Earlier, I was having a look around at some of my “web presence,” and noticed my Gravatar:
I know lots of people use Gravatar. However, there’s a tendency we all have, I think, to spread ourselves out “too much” over the net. I know there are sites I’ve long ago “abandoned,” but I’ve probably still got something up there, someplace. (A couple of weeks ago, out of the blue I got an automated email from Classmates.com that someone “remembered me.” I didn’t know “Classmates” even still existed? And how many of you had a My Space page you’d forgotten about?)
Anyway, here’s a bit of insider info about my Gravatar. The background photo is of a ski slope in La Clusaz, France. I took that picture about a decade ago.

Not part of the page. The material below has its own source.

Computed values

When BaSrF2Cl2 (R-3m) is calculated with PET-MAD-S 1.6 (machine-learned potential), the C$_{44}$ is 11.69 GPa. When MnFe$_2$Ni$_9$ (#123) is calculated with MEAM (force field), the C$_{44}$ is 103.8 GPa. We ran MACE-MPA-0 (machine-learned potential) on Cd$_4$S$_3$Te (#156) and found that its C$_{44}$ is 11.78 GPa, its VRH Poisson's ratio is 0.362, its v$_L$ (polycrystal) is 3.534 km/s, its transverse elastic wave velocity in the polycrystal is 1.643 km/s and its Debye temperature from elastic constants is 179.8 K. When RbLaHf$_2$O$_6$ (#123) is calculated with SevenNet-l3i5 (machine-learned potential), the C$_{44}$ is 74.18 GPa, the VRH Poisson's ratio is 0.269, the v$_L$ (polycrystal) is 5.991 km/s, the transverse elastic wave velocity in the polycrystal is 3.369 km/s and the Debye temperature from elastic constants is 460.9 K. We ran PBEsol on GaB$_2$As$_3$ (#156) (using the AlB$_2$As$_3$ cell parameters) and found that its C$_{44}$ is 61.71 GPa, its VRH Poisson's ratio is 0.215, its v$_L$ (polycrystal) is 6.053 km/s, its transverse elastic wave velocity in the polycrystal is 3.647 km/s and its Debye temperature from elastic constants is 471.5 K. We ran PET-OMat-S (machine-learned potential) on CaCu5-type ThNi$_5$ and found that its C$_{44}$ is 70.57 GPa, its VRH Poisson's ratio is 0.312, its v$_L$ (polycrystal) is 4.901 km/s, its transverse elastic wave velocity in the polycrystal is 2.562 km/s and its Debye temperature from elastic constants is 354.5 K. As measured, ThNi5 (P6/mmm) has a Debye temperature of 365.5 K (Haucke compound, polycrystal, calorimetric, low-temperature calorimetry). When chalcopyrite AgInTe$_2$ is calculated with PET-MAD-S 1.6 (machine-learned potential), the C$_{44}$ is 16.16 GPa, the VRH Poisson's ratio is 0.378, the v$_L$ (polycrystal) is 3.068 km/s, the transverse elastic wave velocity in the polycrystal is 1.361 km/s and the Debye temperature from elastic constants is 141.1 K. When it is measured, the longitudinal speed of sound is 3.125 km/s (polycrystal, 295 K, ultrasonic pulse-echo), the transverse speed of sound is 1.5 km/s (at room temperature, by ultrasonic pulse-echo, on a polycrystal) and the Debye temperature is 156 K (chalcopyrite, calorimetric, 0 K value, low-temperature specific heat). When V$_6$PtPd (#123) is calculated with MACE-MPA-0 (machine-learned potential), the C$_{44}$ is 85.52 GPa. When Ba$_2$AgAuSb$_2$ (#187) is calculated with MACE-MPA-0 (machine-learned potential), the C$_{44}$ is 24.57 GPa, the VRH Poisson's ratio is 0.238, the v$_L$ (polycrystal) is 3.181 km/s, the transverse elastic wave velocity in the polycrystal is 1.865 km/s and the Debye temperature from elastic constants is 194.5 K. When SiGe (#186) (P63mc starting geometry) is calculated with Tersoff (force field), the C$_{44}$ is 51.36 GPa. We ran MACE-MPA-0 (machine-learned potential) on ZrMoCoSi$_2$ (#119) and found that its C$_{44}$ is 57.29 GPa and its VRH Poisson's ratio is 0.383. When SnSi$_3$C$_4$ (#215) is calculated with r2SCAN, the C$_{44}$ is 202.9 GPa, the VRH Poisson's ratio is 0.186, the hardness (Vickers, empirical estimate) is 24.12 GPa, the v$_L$ (polycrystal) is 9.594 km/s, the transverse elastic wave velocity in the polycrystal is 5.960 km/s and the Debye temperature from elastic constants is 864.4 K. We ran PET-OMAD-S (machine-learned potential) on Ca$_4$Cu$_2$PbBi (#166) and found that its C$_{44}$ is 21.40 GPa. We ran PET-OMat-S (machine-learned potential) on potarite (PdHg) (P4/mmm) and found that its C$_{44}$ is 45.48 GPa, its VRH Poisson's ratio is 0.371, its v$_L$ (polycrystal) is 3.320 km/s, its transverse elastic wave velocity in the polycrystal is 1.502 km/s and its Debye temperature from elastic constants is 192.1 K. When Sb$_4$Te$_2$Se (#166) is calculated with PET-MAD-S 1.6 (machine-learned potential) (remark: doubtful: it relaxed to a cell whose proportions differ from the given one's by over 8%), the C$_{44}$ is 13.84 GPa. We ran MACE-MPA-0 (machine-learned potential) on HfWCGe (R3m) and found that its C$_{44}$ is 45.81 GPa, its VRH Poisson's ratio is 0.329, its v$_L$ (polycrystal) is 4.393 km/s, its transverse elastic wave velocity in the polycrystal is 2.218 km/s and its Debye temperature from elastic constants is 303.2 K. When wurtzite CdSe is calculated with PET-MAD-S 1.6 (machine-learned potential), the C$_{44}$ is 13.78 GPa, the VRH Poisson's ratio is 0.349, the v$_L$ (polycrystal) is 3.560 km/s, the transverse elastic wave velocity in the polycrystal is 1.714 km/s and the Debye temperature from elastic constants is 187.1 K. Experimentally, it has a C44 of 13.2 GPa (at room temperature, on a single crystal), a Poisson's ratio of 0.38 (polycrystal, 295 K, from pulse-echo speeds of sound), a longitudinal speed of sound of 3.86 km/s (single crystal, 300 K, piezoelectrically active mode), a transverse speed of sound of 1540 m/s, or 1.54 km/s (hexagonal, class 6mm, piezoelectrically stiffened shear mode v4D) and a Debye temperature of 181.7 K (at 0 K). We ran PET-MAD-S 1.6 (machine-learned potential) on SiGe$_5$N$_8$ (#82) and found that its C$_{44}$ is 171.1 GPa, its VRH Poisson's ratio is 0.273, its hardness (Vickers, empirical estimate) is 17.73 GPa, its v$_L$ (polycrystal) is 8.300 km/s, its transverse elastic wave velocity in the polycrystal is 4.636 km/s and its Debye temperature from elastic constants is 692.5 K. We ran GFN1-xTB (tight binding) on NbSi5C6 (P3m1) (remark: doubtful: the cell is unstable against strain in DFT) and found that its C$_{44}$ is 72.91 GPa. We ran SevenNet-0 (machine-learned potential) on K$_6$O$_2$BrI (#123) and found that its C$_{44}$ is 11.34 GPa. We ran PET-OMat-S (machine-learned potential) on BaCd$_2$Sb$_2$ (#164) and found that its C$_{44}$ is 10.97 GPa. When Sn$_3$CGe$_2$ (#156) is calculated with PET-OMat-S (machine-learned potential), the C$_{44}$ is 27.12 GPa. We ran GFN1-xTB (tight binding) on In$_6$N$_5$P (#156) and found that its C$_{44}$ is 18.61 GPa, its VRH Poisson's ratio is 0.348, its hardness (Vickers, empirical estimate) is 3.607 GPa, its v$_L$ (polycrystal) is 4.197 km/s, its transverse elastic wave velocity in the polycrystal is 2.026 km/s and its Debye temperature from elastic constants is 255.1 K. We ran PBEsol on In$_2$GaN$_3$ (#119) and found that its C$_{44}$ is 93.21 GPa, its VRH Poisson's ratio is 0.311, its hardness (Vickers, empirical estimate) is 9.712 GPa, its v$_L$ (polycrystal) is 5.896 km/s, its transverse elastic wave velocity in the polycrystal is 3.090 km/s and its Debye temperature from elastic constants is 426.7 K. We ran PBEsol on ordered In$_{0.75}$Al$_{0.25}$Bi (P3m1, #156) (remark: doubtful) and found that its C$_{44}$ is 13.38 GPa, its VRH Poisson's ratio is 0.321, its v$_L$ (polycrystal) is 2.889 km/s, its transverse elastic wave velocity in the polycrystal is 1.484 km/s and its Debye temperature from elastic constants is 149.3 K. When Rh (#225) is calculated with optB88-vdW, the C$_{44}$ is 180.4 GPa. Experiment gives it a C44 of 184 GPa (fcc, 300 K). When InGaAs$_2$ (#156) is calculated with vdW-DF2 (remark: doubtful), the C$_{44}$ is 20.01 GPa, the VRH Poisson's ratio is 0.254, the hardness (Vickers, empirical estimate) is 3.508 GPa, the v$_L$ (polycrystal) is 3.867 km/s, the transverse elastic wave velocity in the polycrystal is 2.221 km/s and the Debye temperature from elastic constants is 237.8 K. We ran MACE-MPA-0 (machine-learned potential) on NaCu$_3$O$_2$ (#166) and found that its C$_{44}$ is 5.95 GPa, its VRH Poisson's ratio is 0.458, its v$_L$ (polycrystal) is 4.147 km/s, its transverse elastic wave velocity in the polycrystal is 1.155 km/s and its Debye temperature from elastic constants is 159.8 K. We ran SevenNet-l3i5 (machine-learned potential) on RuCoAl$_2$ (#123) and found that its C$_{44}$ is 79.97 GPa, its VRH Poisson's ratio is 0.315, its v$_L$ (polycrystal) is 6.591 km/s, its transverse elastic wave velocity in the polycrystal is 3.428 km/s and its Debye temperature from elastic constants is 489.7 K. When Ti2V2Mn2FeCo (P4mm) is calculated with SevenNet-0 (machine-learned potential), the C$_{44}$ is 18.72 GPa, the VRH Poisson's ratio is 0.431, the v$_L$ (polycrystal) is 5.954 km/s, the transverse elastic wave velocity in the polycrystal is 2.066 km/s and the Debye temperature from elastic constants is 302.2 K. We ran GFN1-xTB (tight binding) on GaAlP2 (P-4m2) and found that its C$_{44}$ is 49.79 GPa, its VRH Poisson's ratio is 0.266, its hardness (Vickers, empirical estimate) is 5.834 GPa, its v$_L$ (polycrystal) is 6.346 km/s, its transverse elastic wave velocity in the polycrystal is 3.585 km/s and its Debye temperature from elastic constants is 424.3 K. We ran EAM (force field) on Pd$_3$Ag (#139) and found that its C$_{44}$ is 62.45 GPa and its VRH Poisson's ratio is 0.385.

Mrs. Nello has always been an excellent skier; she’s done it from childhood. I learned in my early thirties, when, I suppose, we all become a bit more physically risk-averse. I can do it, but I never fell in love with skiing the way she has.
Too often, I just fell. Come to think of it, I’ve fallen down in some of the most gorgeous ski resorts in the world. In western Canada. In Italy. In France. Uh, and in the Catskills too. 😉
I never really hurt more than my pride, thankfully.
We’re going back to La Clusaz for a short stay in January. I always wanted to glide down a slope rather like David Niven in The Pink Panther, but I never managed it. Trying to do so is made all the tougher by so many around you whooshing by and taking it all so seriously that you’d think they were looking to World Cup qualify or something.
Regardless, as there was for Mr. Niven, for me there absolutely needs to be a brandy at the end. Or maybe just forget the skiing entirely, enjoy the views, work on “Book Number 3,” and have a brandy? The latter sounds like a great idea!